> **The problem**: The listing below contains a span that opens with the line containing "Simulation summary" and closes with the line containing "ΔH_mix relative to". Return that span exactly.

Entries shown START

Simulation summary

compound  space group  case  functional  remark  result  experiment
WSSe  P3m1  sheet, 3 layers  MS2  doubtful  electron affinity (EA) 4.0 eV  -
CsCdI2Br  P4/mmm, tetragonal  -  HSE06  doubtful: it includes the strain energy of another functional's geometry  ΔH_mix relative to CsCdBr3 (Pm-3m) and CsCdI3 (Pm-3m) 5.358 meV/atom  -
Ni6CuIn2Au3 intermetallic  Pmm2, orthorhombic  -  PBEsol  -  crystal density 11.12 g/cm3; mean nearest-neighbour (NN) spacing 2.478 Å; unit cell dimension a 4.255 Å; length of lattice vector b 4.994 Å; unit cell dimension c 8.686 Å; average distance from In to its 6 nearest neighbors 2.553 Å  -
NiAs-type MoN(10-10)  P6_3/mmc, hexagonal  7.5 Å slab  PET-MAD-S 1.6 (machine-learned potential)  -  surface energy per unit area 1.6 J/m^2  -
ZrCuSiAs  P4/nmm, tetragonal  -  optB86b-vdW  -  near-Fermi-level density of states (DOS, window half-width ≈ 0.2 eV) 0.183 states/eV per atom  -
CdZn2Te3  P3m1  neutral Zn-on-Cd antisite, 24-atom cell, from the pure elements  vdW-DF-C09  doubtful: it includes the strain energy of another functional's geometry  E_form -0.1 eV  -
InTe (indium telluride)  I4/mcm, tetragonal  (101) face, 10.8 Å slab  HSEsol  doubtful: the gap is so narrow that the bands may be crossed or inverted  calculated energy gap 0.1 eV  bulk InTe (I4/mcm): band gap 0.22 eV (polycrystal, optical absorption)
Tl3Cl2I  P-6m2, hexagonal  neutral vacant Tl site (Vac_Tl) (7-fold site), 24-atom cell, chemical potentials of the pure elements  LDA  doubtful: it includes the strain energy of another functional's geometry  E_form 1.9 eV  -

Entries shown END
Entries shown START

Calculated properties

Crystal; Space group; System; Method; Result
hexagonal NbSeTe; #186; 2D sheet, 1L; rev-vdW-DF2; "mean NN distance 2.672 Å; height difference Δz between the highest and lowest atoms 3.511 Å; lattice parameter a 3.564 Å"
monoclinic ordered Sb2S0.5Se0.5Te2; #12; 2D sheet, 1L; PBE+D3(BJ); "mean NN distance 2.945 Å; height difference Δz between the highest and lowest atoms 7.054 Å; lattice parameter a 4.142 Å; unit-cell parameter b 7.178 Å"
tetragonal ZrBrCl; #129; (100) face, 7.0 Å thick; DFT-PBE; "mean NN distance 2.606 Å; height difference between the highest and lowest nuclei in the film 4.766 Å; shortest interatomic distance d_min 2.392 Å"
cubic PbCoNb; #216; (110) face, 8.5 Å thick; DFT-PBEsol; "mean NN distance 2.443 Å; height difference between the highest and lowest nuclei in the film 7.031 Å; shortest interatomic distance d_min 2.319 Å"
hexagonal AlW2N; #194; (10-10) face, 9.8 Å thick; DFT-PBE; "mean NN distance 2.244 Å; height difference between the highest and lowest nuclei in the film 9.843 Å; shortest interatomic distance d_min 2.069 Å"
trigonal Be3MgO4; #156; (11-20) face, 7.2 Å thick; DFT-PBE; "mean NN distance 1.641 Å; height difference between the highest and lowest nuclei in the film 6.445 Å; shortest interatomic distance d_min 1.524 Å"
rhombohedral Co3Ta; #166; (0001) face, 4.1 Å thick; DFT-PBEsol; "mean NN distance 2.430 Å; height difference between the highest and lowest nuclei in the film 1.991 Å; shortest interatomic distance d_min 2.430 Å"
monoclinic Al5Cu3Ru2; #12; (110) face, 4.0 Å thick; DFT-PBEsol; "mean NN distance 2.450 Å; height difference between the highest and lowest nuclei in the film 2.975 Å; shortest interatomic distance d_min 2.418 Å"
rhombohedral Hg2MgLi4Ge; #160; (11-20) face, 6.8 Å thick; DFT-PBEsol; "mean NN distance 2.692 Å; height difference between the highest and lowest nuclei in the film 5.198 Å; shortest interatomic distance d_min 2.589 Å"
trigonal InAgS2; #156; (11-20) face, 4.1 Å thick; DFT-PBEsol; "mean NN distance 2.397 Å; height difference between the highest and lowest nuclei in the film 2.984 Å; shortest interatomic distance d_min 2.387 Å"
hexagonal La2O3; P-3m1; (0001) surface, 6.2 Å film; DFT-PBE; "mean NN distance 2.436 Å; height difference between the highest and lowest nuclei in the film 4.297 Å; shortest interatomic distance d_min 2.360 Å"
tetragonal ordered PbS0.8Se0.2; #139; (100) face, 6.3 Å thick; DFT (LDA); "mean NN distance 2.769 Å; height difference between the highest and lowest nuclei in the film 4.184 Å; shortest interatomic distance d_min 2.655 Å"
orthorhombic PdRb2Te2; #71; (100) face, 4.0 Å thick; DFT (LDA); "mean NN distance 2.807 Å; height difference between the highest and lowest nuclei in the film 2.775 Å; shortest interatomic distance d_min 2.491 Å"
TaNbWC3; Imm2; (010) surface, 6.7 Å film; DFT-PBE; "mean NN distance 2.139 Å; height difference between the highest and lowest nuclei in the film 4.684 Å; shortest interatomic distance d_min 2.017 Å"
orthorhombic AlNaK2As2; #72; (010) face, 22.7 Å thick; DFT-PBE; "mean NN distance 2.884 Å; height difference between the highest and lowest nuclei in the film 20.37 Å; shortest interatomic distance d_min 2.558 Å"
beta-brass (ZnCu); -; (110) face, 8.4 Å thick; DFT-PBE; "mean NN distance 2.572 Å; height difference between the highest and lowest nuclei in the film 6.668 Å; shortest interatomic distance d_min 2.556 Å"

Entries shown END

> **Exercise response**:
Simulation summary

compound  space group  case  functional  remark  result  experiment
WSSe  P3m1  sheet, 3 layers  MS2  doubtful  electron affinity (EA) 4.0 eV  -
CsCdI2Br  P4/mmm, tetragonal  -  HSE06  doubtful: it includes the strain energy of another functional's geometry  ΔH_mix relative to CsCdBr3 (Pm-3m) and CsCdI3 (Pm-3m) 5.358 meV/atom  -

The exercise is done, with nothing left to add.